Miami Herald Editorial Board

Hillary Clinton, shown at an AFL-CIO convention in April, has not held a press conference in almost a year.
Hillary Clinton, shown at an AFL-CIO convention in April, has not held a press conference in almost a year. Matt Rourke

Hillary Clinton just had what was arguably her worst week since the Democratic convention thanks to the drip-drip-drip of news originating with her emails as secretary of State and her connection to the Clinton Foundation.

And the worst part is, Ms. Clinton seems totally clueless regarding the damage this is doing to her campaign. Or to her standing with the public. Or to her chances of winning in November.

The issue is not whether she did anything legally wrong — both the Clintons are lawyers, always careful not to cross that particular line. But — and there’s always a “but” with the Clintons — rather, it’s that it adds to the public perception that she’s not a straight shooter when it comes to playing by the rules and telling the truth.

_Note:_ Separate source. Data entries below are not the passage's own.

Calculated properties

Compound; Symmetry; Case; Theory; Remark; Result; experimental value
MoTi2Se6; C2/m; -; PET-OMat-S (machine-learned potential); doubtful: it includes the strain energy of another functional's geometry; formation energy -0.86 eV/atom; -
cuprous chromite; C2/m; uniaxially strained by +0.8% along [001]; DFT (PBEsol); -; cell volume per atom 10.5 Å^3/atom; unstrained CuCrO2 (R-3m): volume = 10.91 Å³/atom (diffraction)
Computed values

Q: What does r2SCAN meta-GGA give for orthorhombic Co5MgY12 in Immm?
A: The bulk elastic modulus is 51 GPa.

Q: What does r2SCAN meta-GGA give for cubic Fe3Ge in Pm-3m?
A: The bulk elastic modulus is 167 GPa.

Task: estimate the r2SCAN meta-GGA result for cubic MnCu3Te4 in P-43m.
Answer: bulk elastic modulus 32 GPa

Q: What does r2SCAN+rVV10 give for tetragonal SnHgMgSe4 in I-4?
A: The bulk elastic modulus is 34 GPa.

In the lab, HgSe (zinc blende, F-43m) shows a bulk modulus of 51.6 GPa (high-pressure elastic constant measurement).
Q: What does r2SCAN meta-GGA give for cinnabar-type HgSe?
A: The bulk elastic modulus is 16 GPa.

Q: What does r2SCAN+rVV10 give for Mg3CdS4 in R-3m?
A: The bulk elastic modulus is 83 GPa.

Task: estimate the DFT (PBEsol) result for tetragonal Ti3O4 in I4/mmm.
Answer: bulk elastic modulus 237 GPa

Task: estimate the r2SCAN meta-GGA result for tetragonal Ag2SiP2 in I-42d.
Answer: bulk elastic modulus 94 GPa

Task: estimate the r2SCAN meta-GGA result for rhombohedral Pd5La2Ge2 in R-3m.
Answer: bulk elastic modulus 118 GPa

Q: What does r2SCAN meta-GGA give for cubic MnHf2 in Fd-3m?
A: The bulk elastic modulus is 99 GPa.

Q: What does r2SCAN+U give for double perovskite MoCoBa2O6?
A: The bulk elastic modulus is 140 GPa.

Task: estimate the r2SCAN+rVV10 result for monoclinic Bi2WO10Te2 in C2/c.
Answer: bulk elastic modulus 63 GPa

Q: What does r2SCAN meta-GGA give for orthorhombic RhNi2Nd2 in Cmce?
A: The bulk elastic modulus is 104 GPa.

Task: estimate the r2SCAN meta-GGA result for B2 OsZr.
Answer: bulk elastic modulus 220 GPa

Task: estimate the r2SCAN+rVV10 result for orthorhombic ZrSrSe3 in Pnma.
Answer: bulk elastic modulus 52 GPa

Q: What does r2SCAN+rVV10 give for rhombohedral AlCd2BiO6 in R3?
A: The bulk elastic modulus is 154 GPa.

Q: What does r2SCAN meta-GGA give for beta-LaSc3(BO3)4 in R32?
A: The bulk elastic modulus is 160 GPa.

Q: What does r2SCAN meta-GGA give for orthorhombic Pt24Ca7LiO48 in Cmmm?
A: The bulk elastic modulus is 206 GPa.

Task: estimate the r2SCAN meta-GGA result for tetragonal Ni9TaSb2 in P4/mmm.
Answer: bulk elastic modulus 198 GPa

Q: What does r2SCAN meta-GGA give for cubic In31AsN32 in Pm-3m?
A: The bulk elastic modulus is 185 GPa.

Q: What does r2SCAN meta-GGA give for orthorhombic AlSrSiN3 in Pmc21?
A: The bulk elastic modulus is 171 GPa.

Task: estimate the r2SCAN meta-GGA result for orthorhombic HfPt15Se16 in Fmm2.
Answer: bulk elastic modulus 105 GPa

Task: estimate the r2SCAN meta-GGA result for triclinic FeGeSi30 in P1.
Answer: bulk elastic modulus 96 GPa

Q: What does r2SCAN meta-GGA give for AgGe2As3 in Cc?
A: The bulk elastic modulus is 64 GPa.

Q: What does r2SCAN meta-GGA give for monoclinic Fe2AsS3 in Pm?
A: The bulk elastic modulus is 140 GPa.

Q: What does r2SCAN meta-GGA give for orthorhombic SnTi3O8 in Cmmm?
A: The bulk elastic modulus is 228 GPa.

Q: What does r2SCAN meta-GGA give for monoclinic LaSbS3 in P21/c?
A: The bulk elastic modulus is 16 GPa.

Q: What does r2SCAN+rVV10 give for calcium ferrite-type CaAl2O4 in Pnma?
A: The bulk elastic modulus is 209 GPa.

Task: estimate the r2SCAN+rVV10 result for orthorhombic Rb2Se3 in Cmc21.
Answer: bulk elastic modulus 18 GPa

Q: What does r2SCAN meta-GGA give for monoclinic LaBa3O4 in C2/m?
A: The bulk elastic modulus is 84 GPa.

Q: What does r2SCAN+rVV10 give for monoclinic Ni2BaSb2 in C2/m?
A: The bulk elastic modulus is 58 GPa.

Task: estimate the r2SCAN+rVV10 result for Ba5P4 in Pnma.
Answer: bulk elastic modulus 37 GPa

Simulation summary

Within PBE0@PBE, In₂GaN₃ (space group No. 36) is found to have a calculated Eg^dir of 1.698 eV. K₃Cl₂Br (space group No. 139) (uniaxial strain ∥ [110]: +3%) was studied in PBE+D3(BJ), where its softest optical mode frequency at q = 0 (negative if unstable) equals 38.49 cm^-1. HfRuSe₄ (space group No. 123) was studied in r²SCAN, where its density of states N(E) averaged over approximately EF ± 0.2 eV equals 0.319 states/eV per atom. GeCoSi (space group No. 216) was studied in revPBE, where its calculated energy band gap equals 0.00 eV. Within r²SCAN, HfNbN₂ (space group No. 40) is found to have a density of states N(E) averaged over approximately EF ± 0.4 eV of 0.347 states/eV per atom and an energy relative to the P6̄m2 ordering of -17.15 meV atom⁻¹. Within r²SCAN, B2 TiAl (space group Pm-3m) is found to have a density of states N(E) averaged over approximately EF ± 0.2 eV of 0.955 states/eV per atom, an average Fermi velocity of 3.148 10⁵ m/s and a total energy with respect to the P6̄m2 structure of -39.15 meV atom⁻¹. InSc4N5 (space group R-3m) was studied in PET-OMAD-S (machine-learned potential) (remark: without LO-TO splitting), where its highest optical phonon frequency at Γ equals 640 cm^-1. CSi₇ (space group No. 6) was studied in MACE-MPA-0 (machine-learned potential), where its ΔHf equals 0.17 eV per atom. Within LDA, Sr₂MoCrO₆ (space group No. 123) (under biaxial strain of -1% in the (001) plane) (remark: not the ground state) is found to have a density of states N(E) averaged over approximately EF ± 0.2 eV of 0.422 states/eV per atom, a spin polarisation of the electronic states near the Fermi level of 45.63 %, a maximum atom-resolved spin moment of 2.004 μB and a mean in-plane stress (negative in compression) of -4.319 GPa. CoAg (space group No. 51) was studied in GGA-PBE, where its total magnetic moment per atom equals 0.87 μB per atom. KAl2Ga (space group F-43m) was studied in rVV10, where its ΔHf equals 0.23 eV per atom. Within GGA-PBEsol, SrHfMn2Ga10 (space group Pmmm) is found to have a density of states N(E) averaged over approximately EF ± 0.4 eV of 0.611 states/eV per atom. Within MACE-MPA-0 (machine-learned potential), Ba₂ZrPbO₆ (space group No. 225) (under biaxial strain of +2% in the (111) plane) is found to have an E_strained − E_unstrained of 8.742 meV atom⁻¹ and a mean in-plane stress (negative in compression) of 4.334 GPa. ordered Cd₃P₀.₅As₁.₅ (space group No. 166) was studied in LDA, where its cell volume per atom equals 23.9 Å³/atom. Within LDA, CdTe (space group P6422) (remark: without LO-TO splitting) is found to have a highest optical phonon frequency at Γ of 181 cm^-1. Measurements on CdTe (F-43m) find a highest zone-centre phonon of 141 cm⁻¹ (Raman scattering). Within SevenNet-l3i5 (machine-learned potential), NbWGe2Si2 (space group Cm) (-1% biaxial strain in the (001) plane) is found to have a cell volume per atom of 14.7 Å³/atom.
Calculated properties

1. ScInGaN₃ (space group C2), neutral Ga-on-In antisite (site 1 of 2), 48-atom cell: WC computed largest gap near EF 1.960 eV, computed energy gap between occupied and unoccupied states 1.960 eV
2. MgCd₃Se₄ (space group P-43m), As replacing Se, 1 in 16: r2SCAN meta-GGA computed largest gap near EF 1.345 eV, computed energy gap between occupied and unoccupied states 0.000 eV
3. GdTaO4 (space group P2/c): HISS computed largest gap near EF 6.576 eV, computed energy gap between occupied and unoccupied states 6.576 eV, maximum local spin moment 6.936 μ_B
4. BaHOI (space group Pnma), Cs substituting for Ba, 6.25% Cs: DFT (PBEsol) computed largest gap near EF 4.034 eV, computed energy gap between occupied and unoccupied states 0.000 eV
5. zinc blende ZnSe, Nb replacing Zn, 1 in 16: r2SCAN meta-GGA computed largest gap near EF 1.155 eV, computed energy gap between occupied and unoccupied states 0.000 eV; vs measured: undoped ZnSe (F-43m): band gap 2.7 eV (bulk)
6. In₂Ga₄N₅As (space group P3): r2SCAN+rVV10 computed largest gap near EF 1.130 eV, computed energy gap between occupied and unoccupied states 1.130 eV
7. Hf₃PtSe₈ (space group P-3m1), neutral Se vacancy defect (site 4 of 4), 36-atom cell: HSE06+D3(BJ) computed largest gap near EF 0.358 eV, computed energy gap between occupied and unoccupied states 0.000 eV
8. HfSn₃S₃Se₅ (space group P3m1), neutral Se-on-Sn antisite (site 3 of 3), 36-atom cell: rVV10 computed largest gap near EF 0.387 eV, computed energy gap between occupied and unoccupied states 0.387 eV
9. Ga₄Al₃P₃As₄ (space group Cm), neutral H interstitial defect, 28-atom cell: HSE06 hybrid DFT computed largest gap near EF 0.955 eV, computed energy gap between occupied and unoccupied states 0.467 eV, net spin magnetisation per cell 1 μ_B, maximum local spin moment 0.082 μ_B
10. Y₄Zr₃O₁₂ (space group P-1): HISS computed largest gap near EF 6.727 eV, computed energy gap between occupied and unoccupied states 6.727 eV
11. In₄Se₃S (space group Pm), neutral Se vacancy defect (site 1 of 3), 32-atom cell: GW (G₀W₀@r2SCAN) computed largest gap near EF 1.412 eV, computed energy gap between occupied and unoccupied states 1.412 eV
12. Cd₂SSe (space group P3m1), neutral S-on-Cd antisite (next to 4 S), 32-atom cell: r2SCAN meta-GGA computed largest gap near EF 0.857 eV, computed energy gap between occupied and unoccupied states 0.857 eV
13. ZrNb3O6 (space group R-3): HISS computed largest gap near EF 2.360 eV, computed energy gap between occupied and unoccupied states 2.360 eV
14. wolframite-type scandium tantalate, In replacing Sc, 1 in 8: DD-r2SCANH computed largest gap near EF 6.455 eV, computed energy gap between occupied and unoccupied states 6.455 eV
15. SnGeSe2, neutral Ge vacancy (site 1 of 2) in a sheet, 32-atom cell: vdW-DF-cx computed largest gap near EF 0.792 eV, computed energy gap between occupied and unoccupied states 0.000 eV
16. arsenic triselenide (space group C2/m): PBEsol+SOC computed largest gap near EF 0.593 eV, computed energy gap between occupied and unoccupied states 0.593 eV; vs measured: As2Se3 (amorphous): optical gap 1.75 eV (approximate)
First-principles data

Task: estimate the r2SCAN meta-GGA result for Zr2Sb (space group No. 139).
Answer: bulk modulus B_0 113 GPa

Task: estimate the r2SCAN+rVV10 result for TeSe (space group No. 152).
Answer: bulk modulus B_0 22 GPa

Task: estimate the r2SCAN+rVV10 result for Ce2Nd2O7 (space group No. 227).
Answer: bulk modulus B_0 149 GPa

Q: What does DFT (PBEsol) give for Sc2Zr3Ge4 (space group No. 14)?
A: The bulk modulus B_0 is 116 GPa.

Simulation summary

Calculations on hafnium titanium telluride (HfTi2Te6) (space group #163) with BEEF-vdW yield an E_form of -0.7 eV/atom.
With SCAN+rVV10, we obtain for V5Ru4Co (space group P4/mmm) a net magnetic moment μ of 0.5 μ_B/atom.
With DFT (PBEsol), we obtain for Mn3GeTe4 (space group I-42m) (remark: not the ground state) a volume per atom of 30 Å3/atom.
With SG4, we obtain for the Mg-Y-Zn-Cd compound MgY2Zn2Cd2 (space group #2) (43% unlike-species pairs, P-1 ordering) a calculated band-gap energy of 0.0 eV.
With HSE03, we obtain for Mg2Pd2TeSeO12 (space group #5) a calculated minimum direct band gap of 3.359 eV.
Calculations on Sc2In2N3F3 (space group #5) with HSE06 hybrid DFT yield a calculated band-gap energy of 2.9 eV.
With DFT (PBEsol), we obtain for the W-Ni compound WNi3 (space group #194) (biaxial ε∥ = +1.2%, (11-20) plane) a R at 589 nm of 66.14 %, an index of refraction n for 589 nm light of 5.036, an absorption index k at 589 nm of 4.801, an index of refraction n for 193 nm light of 1.068 and an absorption index k at 193 nm of 2.247.
Calculations on CBrN (space group #44) with HSE06+D3 yield a volume per atom of 26 Å3/atom.
With PET-OMat-S (machine-learned potential), we obtain for barium strontium rhodium oxide (Ba3SrRh2O9) (space group #164) a volume per atom of 16 Å3/atom.
Calculations on the Cr-Al compound Cr4Al11 (space group #2) (ε_[100] = +1.2%, uniaxial) with MACE-MPA-0 (machine-learned potential) yield a strain-induced change in total energy of 1.169 meV per atom and an axial stress under uniaxial loading (tensile positive) of 2.110 GPa.
With rSCAN, we obtain for magnesium gold phosphide (MgAuP) (space group #194) (pressure: 12 GPa) a DOS within ~0.2 eV of EF of 0.091 states/eV per atom.
With MACE-MPA-0 (machine-learned potential), we obtain for TiSi3TaC5 (space group #156) a volume per atom of 12 Å3/atom.
With DFT-LDA, we obtain for BaCrF6 (space group R-3m) (spins ferromagnetic) a net magnetic moment μ of 0.2 μ_B/atom.
Calculations on the Co-Cu compound CoCu7 (space group #187) with r2SCAN meta-GGA yield a net magnetic moment μ of 0.2 μ_B/atom.
With rev-vdW-DF2, we obtain for In2Ga2STe3 (space group #156) an E_form of -0.4 eV/atom.
Calculations on the Nb-Ru-Co-Al compound NbRu5CoAl5 (space group #119) (pressure: 3 GPa) with HSE12s yield a calculated band-gap energy of 0.0 eV.
With DFT (PBEsol), we obtain for Cd3Zn2Se4Te (space group R3m) a bulk modulus of 52 GPa.
Calculations on zinc-blende Si0.5Sn0.5 (biaxial ε∥ = +1.5%, (111) plane) with GFN1-xTB (tight binding) yield a volume per atom of 28 Å3/atom.
With DFT-LDA, we obtain for CsAgF4 (space group P4/mmm) a lowest zone-centre optic mode frequency (negative when imaginary) of 23.81 cm⁻¹.
With DFT (PBEsol), we obtain for Ge6SSe4Te (space group #8) (pressure: 3 GPa) a volume per atom of 21 Å3/atom.
With SCAN, we obtain for Sc3As2Se (space group P-3m1) (+1.5% uniaxial strain along [11-20]) a volume per atom of 21 Å3/atom.
With HSE06 hybrid DFT, we obtain for GeBi2Sb2Te7 (space group #164) an average electron effective mass of 0.15 mₑ.
Calculations on silver scandium aluminum selenide (AgSc4AlSe8) (space group #111) (ε_[100] = +1.2%, uniaxial) with DD-r²SCANH yield a calculated minimum direct band gap of 2.929 eV.
With r2SCAN meta-GGA, we obtain for the Hf-Ta-Mn compound Hf2TaMn3 (space group #166) an E_form of -0.1 eV/atom.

Add to that her irrational refusal to hold a news conference all year, and it’s no wonder that even commentators who are certainly no fans of Donald Trump are chastising her for making her trust problem worse. She may be ahead in the latest national polls by anywhere from 3 to 10 points, but she could still come out a loser if she tries to run out the clock without answering questions at a news conference.

The first drip of bad news came when it was reported that half of the big donors to the Clinton Foundation were big corporations or foreign governments. Arab nations have been particularly generous contributors. The potential for ethical problems for Ms. Clinton as America’s chief diplomat should be obvious.

Next day, the Associated Press reported that more than half the people outside the government who met with Secretary Clinton gave money to the Clinton Foundation, either directly or indirectly. At least 85 of the 154 people with private interests who got this access contributed to the foundation — to the tune of about $156 million overall. There was no smoking gun in terms of legal violations, but the intermingling of money and access creates a clear impression of pay-to-play politics.

The Clintons’ attempts at damage control have failed to stifle doubts. Former President Bill Clinton said the foundation will no longer accept foreign or corporate donations if Ms. Clinton wins the election. And he said he would step down from its board and would no longer raise money for the organization.

But the damage has already been done. If the connection to the Clinton Foundation is wrong for Ms. Clinton as president, why was it alright for her as secretary of State? And why wait until November to clean up her act? Keeping the door open sends a signal to contributors who want to curry favor with the potential next president that now is the time to make their bid.

Ms. Clinton should put an end to her unforced errors as a candidate. She should cut ties to the Foundation now and put an end to the streak of days without a news conference.

She may be the most thoroughly investigated and interrogated person in public life, both by the press and by members of Congress looking to trip her up. She’s shown that she’s self-confident and knows the issues well. She should have no qualms about stepping up once again, holding a news conference and dealing with the challenges head-on by taking questions from reporters covering her campaign.

Despite claims by detractors, neither the email controversy nor the Foundation records have disclosed any truly embarrassing or damaging information. But Ms. Clinton is letting her political enemies seize the narrative, and it’s not to her advantage.

The election is still 72 days away. More disclosures will almost surely be forthcoming. Donald Trump may yet alter his self-destructive style and make this race tighter. But Ms. Clinton could still blow it, unless she comes clean with the American public and works hard to repair her trust problem.